Dive Brief:
- Bad customer experiences are putting $3.7 trillion at risk globally, according to research released Thursday from the Qualtrics XM Institute, the thought leadership unit of Qualtrics XM. The unit surveyed 28,400 consumers across 26 countries and regions and compared their responses to World Bank data on consumer spending.
- Just over half of consumers reduce or stop spending at a business after a very poor experience, according to the study. When it comes to the fast food industry, that rate climbs to nearly two-thirds of customers.

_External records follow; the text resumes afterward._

Approximate values from a learned model for possibly hypothetical materials (not calculations)

compound  symmetry  system  theory  remark  result
tetragonal Cu$_{2}$AlBSe$_{4}$  I$\bar{4}$, tetragonal  Ti incorporated on the Cu sublattice, growth conditions most conducive to defect formation  ML-r²SCAN with HSE06 band edges  further charges may be stable  midgap formation energy 3.65 eV
tetragonal BeZnSi$_{2}$As$_{4}$  I$\bar{4}$, tetragonal  Sm incorporated on the Zn sublattice, growth conditions most conducive to defect formation  ML-r²SCAN with HSE06 band edges  further charges may be stable  midgap formation energy 3.14 eV
Bi2GeS4  R-3m  interstitial Li  an ML model of the study of a defect (r²SCAN+rVV10, against HSE06's band edges)  further charges may be stable  defect formation enthalpy at mid-gap E$_{F}$ under the growth conditions most favourable to the defect 0.06 eV
orthorhombic BiInS$_{3}$  Pnma, orthorhombic  Au incorporated on the In sublattice, growth conditions most conducive to defect formation  ML-r²SCAN+rVV10 with HSE06 band edges  further charges may be stable  midgap formation energy 0.88 eV
monoclinic Cu$_{2}$HgSiTe$_{3}$Se  Cm, monoclinic  Mg incorporated on the Cu sublattice, growth conditions most conducive to defect formation  ML-r²SCAN+rVV10 with HSE06 band edges  further charges may be stable  midgap formation energy 0.91 eV
monoclinic CaGa$_{2}$O$_{4}$  -  La incorporated on the Ca sublattice, growth conditions most conducive to defect formation  ML-r²SCAN with HSE06 band edges  further charges may be stable  midgap formation energy -1.06 eV
monoclinic Rb$_{2}$PbSe$_{3}$  C2/m, monoclinic  Pb-on-Se antisite, growth conditions most conducive to defect formation  ML-r²SCAN with HSE06 band edges  further charges may be stable  midgap formation energy 1.41 eV
rhombohedral Li$_{4}$VMo$_{4}$O$_{16}$  R3m, rhombohedral  native O interstitial, growth conditions most conducive to defect formation  ML-r²SCAN with HSE06 band edges  further charges may be stable  midgap formation energy 2.01 eV
orthorhombic BiNbO$_{4}$  -  Pd incorporated on the Bi sublattice  an ML model of the study of a defect (r²SCAN, against HSE06's band edges)  further charges may be stable  defect formation enthalpy at mid-gap E$_{F}$ under the growth conditions most favourable to the defect 1.59 eV
orthorhombic Mg$_{2}$ZnO$_{3}$  Cmc2$_{1}$, orthorhombic  C incorporated on the O sublattice, growth conditions most conducive to defect formation  ML-r²SCAN with HSE06 band edges  further charges may be stable  midgap formation energy 5.15 eV
monoclinic As$_{2}$Te$_{3}$  C2/m, monoclinic  Si incorporated on the As sublattice, growth conditions most conducive to defect formation  ML-r²SCAN+rVV10 with HSE06 band edges  further charges may be stable  midgap formation energy 0.85 eV
GaP3N6  P21/c  N on P's site, in the growth that favours it most  ML-r²SCAN with HSE06 band edges  further charges may be stable  midgap formation energy 6.98 eV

- Organizations risk losing 7% of their sales globally due to poor experiences. “Half a percent swing in sales for most organizations can be tragic,” Bruce Temkin, head of Qualtrics XM Institute, told CX Dive. “That represents what I consider a very significant amount of controllable savings that an organization can do.”
Dive Insight:
Customers say that businesses globally disappoint 14% of the time. While that’s a slight decrease in the rate of bad experiences by about 2 percentage points year-over-year, increases in consumer spending mean each of those bad experiences costs businesses more.
While these bad customer experiences have significant monetary repercussions, businesses can mitigate the damage. But “it’s not possible to eliminate all bad experiences,” Temkin said.
Instead, companies should identify their sources of very bad experiences. Temkin points to airlines as an example. “An airline knows that a very bad experience is when I lose your luggage or when you miss a flight or miss a connection.”
He encourages businesses to minimize those known bad experiences and have clear, proactive remediations for such bad experiences. By remediating such experiences, customers don’t always remember them as bad encounters.
“At the end of the day, I am not going to stop spending with you because the experience is bad. I'm going to stop spending with you because I remember it as a bad experience,” he said.
Another way to mitigate the effects of bad experiences is to build up a sense of trust and forgiveness, Temkin said. If a company has built loyalty and trust among its customers, they may be more likely to give that company the benefit of the doubt when things go awry.
One of the most important things companies can do is to acknowledge and apologize for bad experiences.
“At the end of the day, people want to know that a company is thinking about the things that are important to them,” he said. Even if you can’t fix it, “acknowledging it and saying you're sorry can go a long way.”
To determine the monetary value of bad experiences, Qualtrics XM Institute compared its survey responses by country to the World Bank’s data on household spending by country.